According to the Ruby on Rails post below, which database replaced MySQL as the Rails default?

— Passage for review —
▽
Saturday, December 29, 2007

Ruby On Rails new aptitude


web development with RoR

So, I joined the Ruby on Rails crowd. One year ago I got a complimentary book from O'Reilly, and only this week I got around to read it. I have wanted to explore Ruby on Rails for quite a while, and today I had my first taste.
I put the book on my desk, and I started following the examples on my Linux desktop.

A great architecture.


It started very well. Unlike many freehand architectures, Ruby On Rails forces you to do the right thing. Separating the programming logic from the interface is something that is recommended in all programming books, but Ruby on Rails imposes its goodness on you. If you want to take advantage of the quick framework, you need to follow the rules.
MVC

Ruby On Rails MVC architecture is not new. The geniality of this implementation is to make it easy.

Going uphill

After the theoretical part, it was show time. So I followed the tutorial. Well, I tried.
It looks like Ruby on Rails 2.0 has changed a few defaults. As a result, the vast majority of great tutorials in the web and on books are broken. No kidding.

Default database

The first obstacle was easy. By default, Rails now uses SQLite3 instead of MySQL.
△
— Extracted information —
▽
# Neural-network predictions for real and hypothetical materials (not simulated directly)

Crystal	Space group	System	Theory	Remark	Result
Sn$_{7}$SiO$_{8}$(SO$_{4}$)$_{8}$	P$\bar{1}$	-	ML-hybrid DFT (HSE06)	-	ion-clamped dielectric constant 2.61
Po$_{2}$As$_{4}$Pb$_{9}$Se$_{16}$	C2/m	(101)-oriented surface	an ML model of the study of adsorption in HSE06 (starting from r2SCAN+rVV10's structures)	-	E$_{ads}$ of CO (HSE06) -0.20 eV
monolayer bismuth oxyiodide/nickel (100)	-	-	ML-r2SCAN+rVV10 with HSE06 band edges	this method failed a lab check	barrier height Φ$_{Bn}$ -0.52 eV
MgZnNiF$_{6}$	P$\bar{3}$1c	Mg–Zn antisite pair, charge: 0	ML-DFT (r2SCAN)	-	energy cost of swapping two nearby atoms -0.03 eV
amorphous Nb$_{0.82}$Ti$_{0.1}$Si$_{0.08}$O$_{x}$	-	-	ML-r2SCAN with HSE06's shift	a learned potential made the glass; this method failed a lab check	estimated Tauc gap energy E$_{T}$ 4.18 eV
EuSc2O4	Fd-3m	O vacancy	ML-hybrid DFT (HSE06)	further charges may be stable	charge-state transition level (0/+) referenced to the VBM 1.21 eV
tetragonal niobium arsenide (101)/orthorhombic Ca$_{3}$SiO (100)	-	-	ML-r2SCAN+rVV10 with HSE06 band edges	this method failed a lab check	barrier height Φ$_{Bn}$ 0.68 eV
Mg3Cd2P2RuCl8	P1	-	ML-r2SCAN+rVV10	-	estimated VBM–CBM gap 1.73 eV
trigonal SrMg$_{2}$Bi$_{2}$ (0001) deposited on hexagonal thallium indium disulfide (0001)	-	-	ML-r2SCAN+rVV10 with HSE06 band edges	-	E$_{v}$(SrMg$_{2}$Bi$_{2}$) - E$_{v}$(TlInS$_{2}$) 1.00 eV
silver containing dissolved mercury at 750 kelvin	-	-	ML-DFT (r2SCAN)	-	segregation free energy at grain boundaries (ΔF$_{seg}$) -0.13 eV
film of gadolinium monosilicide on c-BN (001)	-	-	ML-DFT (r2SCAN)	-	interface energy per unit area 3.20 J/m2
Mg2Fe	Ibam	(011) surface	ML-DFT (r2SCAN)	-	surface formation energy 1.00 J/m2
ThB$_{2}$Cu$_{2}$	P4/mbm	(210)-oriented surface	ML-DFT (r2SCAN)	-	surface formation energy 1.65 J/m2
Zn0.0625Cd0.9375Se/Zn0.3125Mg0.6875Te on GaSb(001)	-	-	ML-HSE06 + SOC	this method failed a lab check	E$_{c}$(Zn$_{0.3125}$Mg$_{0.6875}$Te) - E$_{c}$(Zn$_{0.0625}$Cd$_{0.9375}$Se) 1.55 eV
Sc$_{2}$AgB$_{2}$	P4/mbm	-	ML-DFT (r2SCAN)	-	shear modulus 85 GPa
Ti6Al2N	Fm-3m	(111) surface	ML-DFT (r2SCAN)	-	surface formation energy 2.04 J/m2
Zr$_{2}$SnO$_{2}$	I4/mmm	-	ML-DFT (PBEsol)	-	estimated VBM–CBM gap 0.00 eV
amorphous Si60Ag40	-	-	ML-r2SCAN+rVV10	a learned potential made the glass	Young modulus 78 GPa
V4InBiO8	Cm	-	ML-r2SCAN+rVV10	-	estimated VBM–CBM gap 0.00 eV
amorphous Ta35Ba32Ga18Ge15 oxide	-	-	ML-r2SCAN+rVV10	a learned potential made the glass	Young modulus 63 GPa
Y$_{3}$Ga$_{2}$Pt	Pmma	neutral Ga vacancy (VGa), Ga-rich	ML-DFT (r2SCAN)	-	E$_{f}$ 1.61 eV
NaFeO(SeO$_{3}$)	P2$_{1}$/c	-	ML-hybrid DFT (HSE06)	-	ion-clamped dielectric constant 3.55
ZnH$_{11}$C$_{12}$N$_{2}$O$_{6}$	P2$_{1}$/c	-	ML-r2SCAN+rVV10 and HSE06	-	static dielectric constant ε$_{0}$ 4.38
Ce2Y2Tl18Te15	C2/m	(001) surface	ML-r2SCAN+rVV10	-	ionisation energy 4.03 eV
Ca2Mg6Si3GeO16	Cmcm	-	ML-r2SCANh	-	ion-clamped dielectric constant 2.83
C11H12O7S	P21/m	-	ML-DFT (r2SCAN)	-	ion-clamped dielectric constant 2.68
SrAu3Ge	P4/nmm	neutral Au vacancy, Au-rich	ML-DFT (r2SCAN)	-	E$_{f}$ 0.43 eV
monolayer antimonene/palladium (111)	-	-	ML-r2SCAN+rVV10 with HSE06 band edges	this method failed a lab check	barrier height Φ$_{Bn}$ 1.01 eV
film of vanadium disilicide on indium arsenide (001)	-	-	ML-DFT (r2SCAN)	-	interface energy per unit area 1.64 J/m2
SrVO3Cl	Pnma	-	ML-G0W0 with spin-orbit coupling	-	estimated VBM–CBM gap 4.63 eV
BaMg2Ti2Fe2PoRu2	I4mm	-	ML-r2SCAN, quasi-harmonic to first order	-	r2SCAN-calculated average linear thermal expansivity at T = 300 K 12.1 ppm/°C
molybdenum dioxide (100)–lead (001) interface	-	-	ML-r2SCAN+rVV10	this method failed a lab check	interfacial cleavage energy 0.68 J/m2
△
— Answer to this exercise —
SQLite3.